Tool singer Maynard James Keenan says fans have no reason to continue blaming him for the delay in the release of the band's new album. 

The busy vintner and vocalist says his work on the long-awaited forthcoming Tool album has been done for some time. 

"Update - final vocals tracks MONTHS ago," Keenan wrote in a Tweet sent Friday, apparently in response to an earlier thread in which a fan openly wished the singer was close to laying down his parts. 

Keenan continued, adding that he was unsure whether his band mates were finished recording the instruments and doing any overdubs that might be necessary. Once recording is complete, the band will enter the "long process of mixing."

He added that this year he's looking forward to more U.S. and European tour dates with A Perfect Circle. He's also plotting more Puscifer releases for 2020, and more news from his Caduceus Cellars

Keenan has long pushed back — albeit unsuccessfully — against the sentiment among Tool fans that he's responsible for the lengthy gap between albums. 

The singer has said in the past that delays by his band mates in the composition of the music for the album is what set back the record for so many years. 

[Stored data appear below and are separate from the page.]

# Machine-learning estimates for possibly hypothetical materials

When a GaSb/GaAs1−xSbx (x = 0.9375) heterostructure, pseudomorphic on AlAs0.25Sb0.75(001) is calculated with ML-HSE06 + SOC (remark: this method failed a lab check), the conduction band lineup (GaAs0.0625Sb0.9375 measured from GaSb) is -0.10 eV.
When Li on Se's site in LiInSeS (I212121) is calculated with ML-HSE06 (remark: further charges may be stable), the (0/−) level relative to the valence band maximum is 2.29 eV.
When F-43m ZnSe(100) on Fd-3m Bi2Ru2O7(111) is calculated with ML-r2SCAN+rVV10 (remark: this method failed a lab check), the work per unit area to separate the interface into two free surfaces is 1.05 J/m^2.
When amorphous Si41In3Se56 is calculated with ML-r2SCAN+rVV10 (remark: a learned potential made the glass), the elastic modulus is 22.7 GPa.
When LaMgCu (P-62m) is calculated with ML-r2SCAN, the bulk modulus B is 50.7 GPa.
We ran ML-r2SCAN+rVV10 on Se24H40O6 (P-1) and found that its estimated E_gap is 1.63 eV.
We ran ML-HSE06 on Mg_In in silver indium disulfide (I-42d) (remark: further charges may be stable) and found that its (0/−) level relative to the valence band maximum is 0.04 eV.
We ran ML-r2SCAN on SrCa2WN4 (Pmn21) (remark: without LO-TO splitting) and found that its highest optical phonon frequency at Γ is 892 cm⁻¹.
When Rh (111) deposited on BaO (110) is calculated with ML-r2SCAN+rVV10 (remark: this method failed a lab check), the reversible work per unit area to separate the interface into two free surfaces is 1.33 J/m^2.
When a (201)-oriented titanium diphosphide surface (Pnma) is calculated with an ML model of the study of adsorption in HSE06 (starting from r2SCAN's structures), the E_ads of CO (HSE06) is -0.82 eV.
We ran ML-r2SCAN+rVV10 with HSE06 band edges on Li3P (10-10) [P6_3/mmc] contacted by RuB2 (110) [Pmmn], coincidence cell 4 (remark: this method failed a lab check) and found that its Schottky barrier Φ_n is 0.15 eV.
We ran ML-HSE06 on Ba3Hf4P4O21 (P3c1) and found that its estimated E_gap is 6.37 eV.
# Estimates from a network trained on simulations

Rh(001) bonded to YAlO<sub>3</sub>(100) (orthorhombic perovskite type); ML-r2SCAN+rVV10 (remark: this method failed a lab check); work of separation (WoS): 1.73 J/m²
Fr<sub>4</sub>Se<sub>4</sub>Sn (space group Pnma, no. 62); ML-r2SCAN+rVV10; total (electronic + ionic) dielectric constant: 8.4
FeAu<sub>2</sub>(NH<sub>3</sub>)<sub>2</sub>(CN)<sub>4</sub> (space group C2/c, no. 15); ML-r2SCAN+rVV10 (remark: without LO-TO splitting); highest Γ-point phonon frequency: 3487 cm^-1
LuAl3O6 (space group C2/c), V on Lu's site; ML-r2SCAN with HSE06 band edges (remark: further charges may be stable); trap level E<sub>t</sub> − E<sub>v</sub> (+/0): 2.15 eV
Th15AgGe16 (space group Cm); ML-r²SCAN; shear elastic modulus: 41.3 GPa
N<sub>2</sub>SiZn (space group Pna2<sub>1</sub>, no. 33), B-on-Si substitution; ML-DD-RSH-CAM (remark: further charges may be stable); trap level E<sub>t</sub> − E<sub>v</sub> (+/0): 0.98 eV
HgSe (space group P6222), (10-12) surface; ML-r2SCAN+rVV10; ionization energy: 5.64 eV
SrAu2F8 (space group P2/c), (11-1) surface, from the bulk band edges; ML-HSE06; ionization energy: 10.13 eV
Ge<sub>2</sub>Rh<sub>3</sub>Zr (space group P6<sub>3</sub>/mmc, no. 194); ML-r²SCAN; formation energy: -0.80 eV per atom
Mg2ZnAs2 (space group P63mc), (10-10) surface; ML-r²SCAN; ionization energy: 4.26 eV
C<sub>3</sub>N<sub>4</sub>Zr<sub>8</sub> (space group C2/m, no. 12), (001)-oriented surface; an ML model of the study of adsorption in HSE06 (starting from r2SCAN's structures); DFT-HSE06 adsorption energy of atomic oxygen: -2.73 eV
Cd2Al2S5 (space group P21), (10-1) surface; ML-r²SCAN; ionization energy: 6.63 eV
AgO<sub>6</sub>UV (space group P2<sub>1</sub>/c, no. 14), N-on-O substitution; an ML model of the study of a defect (r2SCAN, against HSE06's band edges) (remark: further charges may be stable); formation energy of the defect with the Fermi level at mid-gap, under growth conditions that favour it: 4.19 eV
Ag<sub>2</sub>CdGeS<sub>4</sub> (space group Pmn2<sub>1</sub>, no. 31), Li-on-Cd substitution; ML-HSE06 (remark: further charges may be stable); trap level E<sub>t</sub> − E<sub>v</sub> (0/-): 0.08 eV
P63/mmc WS2(0001) on I4/mmm Rb2HgO2(110); ML-r2SCAN+rVV10 with HSE06 band edges; hole barrier from the film into the substrate: -0.01 eV
Imma MgB<sub>7</sub>(001)/I4/mcm W<sub>5</sub>Si<sub>3</sub>(110); ML-r2SCAN+rVV10 (remark: this method failed a lab check); work of interfacial separation: 3.74 J/m²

# Surrogate-model predictions for possibly hypothetical materials

Task: estimate the ML-r2SCAN+rVV10 result for CsZnPuSe3 in Cmcm.
Answer: predicted direct gap Eg^dir 0.73 eV

Q: What does ML-DFT (r2SCAN) give for Mg4Ti2InSi in P-6m2?
A: The T_lum (film thickness 10 nm) is 23.3 %.

Task: estimate the ML-r2SCAN+U and HSE06 result for RhB2O4 in C2/c.
Answer: highest LO frequency of the IR-active modes 1228 cm^-1

Q: What does ML-DFT (r2SCAN) give for Mn2IrPb in I-4m2?
A: The absolute DOS spin polarization at EF is 0.3 %.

While he is indeed busy with his various non-Tool projects, he's suggested that bandmates Adam Jones, Justin Chancellor and Danny Carey suffered from a combination of writer's block and revisionism over pressure associated with the band's fifth full-length studio album. 

With every Tool album, Keenan's lyrics and vocals are the last element of composition. The singer says that because the instrumental tracks kept being revised, he had to rewrite his parts multiple times. 

Keenan said last year that when he checked in with Jones, Chancellor and Carey in late-2017, they were still revising the music. That motivated him to reconvened with Billy Howerdel to complete some long-gestating ideas for A Perfect Circle and what became that band's acclaimed fourth studio album, Eat the Elephant

But apparently APC's world tour has not drastically affected Tool's progress. The band appears to still be recording. 

Jones has been the most forthcoming via Instagram with Tool updates from the studio with producer Joe Barresi. Since he recently shared a photo of Carey laying down keyboard tracks, it's safe to assume "the long process of mixing" to which Keenan referred has not yet begun.

It seems Tool has quite a ways to go until the album is ready.